■ **Description of the task**
Using the article below on tools for loading and transforming data, answer these questions:
(a) Which approach does it say many people use now?
(b) Which two Cloud datawarehouses does it name?
(c) Why did data have to be transformed before loading in the past?
━━━ Text passage ━━━
In my quest to bring myself up to date with where the data & analytics engineering world is at nowadays, I’m going to build on my exploration of the storage and access technologies and look at the tools we use for loading and transforming data.
The approach that many people use now is one of EL-T. That is, get the [raw] data in, and then transform it. I wrote about this in more detail elsewhere including the difference between ETL and ELT, and the difference between ELT now and in the past. In this article I’m going to look more at the tools themselves. That said, it’s worth recapping why the shift has come about. From my perspective it’s driven by a few things.
-
One is the technology. It’s cheaper to store more data when storage is decoupled from compute (HDFS, S3, etc). It’s also possible to process bigger volumes of data, with the prevalence of distributed systems (such as Apache Spark) whether on-premises or the ubiquitous Cloud datawarehouses (BigQuery, Snowflake, et al).
The result of it being cheaper, and possible, to handle larger volumes of data means that we don’t have to over-optimise the front of the pipeline. In the past we had to transform the data before loading simply to keep it at a manageable size.
Working with the raw data has lots of benefits, since at the point of ingest you don’t know all of the possible uses for the data. If you rationalise that data down to just the set of fields and/or aggregate it up to fit just a specific use case then you lose the fidelity of the data that could be useful elsewhere. This is one of the premises and benefits of a data lake done well.
━━━ Provided data ━━━
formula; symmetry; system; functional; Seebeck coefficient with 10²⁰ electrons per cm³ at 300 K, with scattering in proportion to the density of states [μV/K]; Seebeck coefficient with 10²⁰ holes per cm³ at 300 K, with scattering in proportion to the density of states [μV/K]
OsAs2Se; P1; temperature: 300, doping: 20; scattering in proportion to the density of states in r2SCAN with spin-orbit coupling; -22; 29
━━━
■ **Task response**
(a) EL-T: get the raw data in, and then transform it.
(b) BigQuery and Snowflake.
(c) To keep it at a manageable size.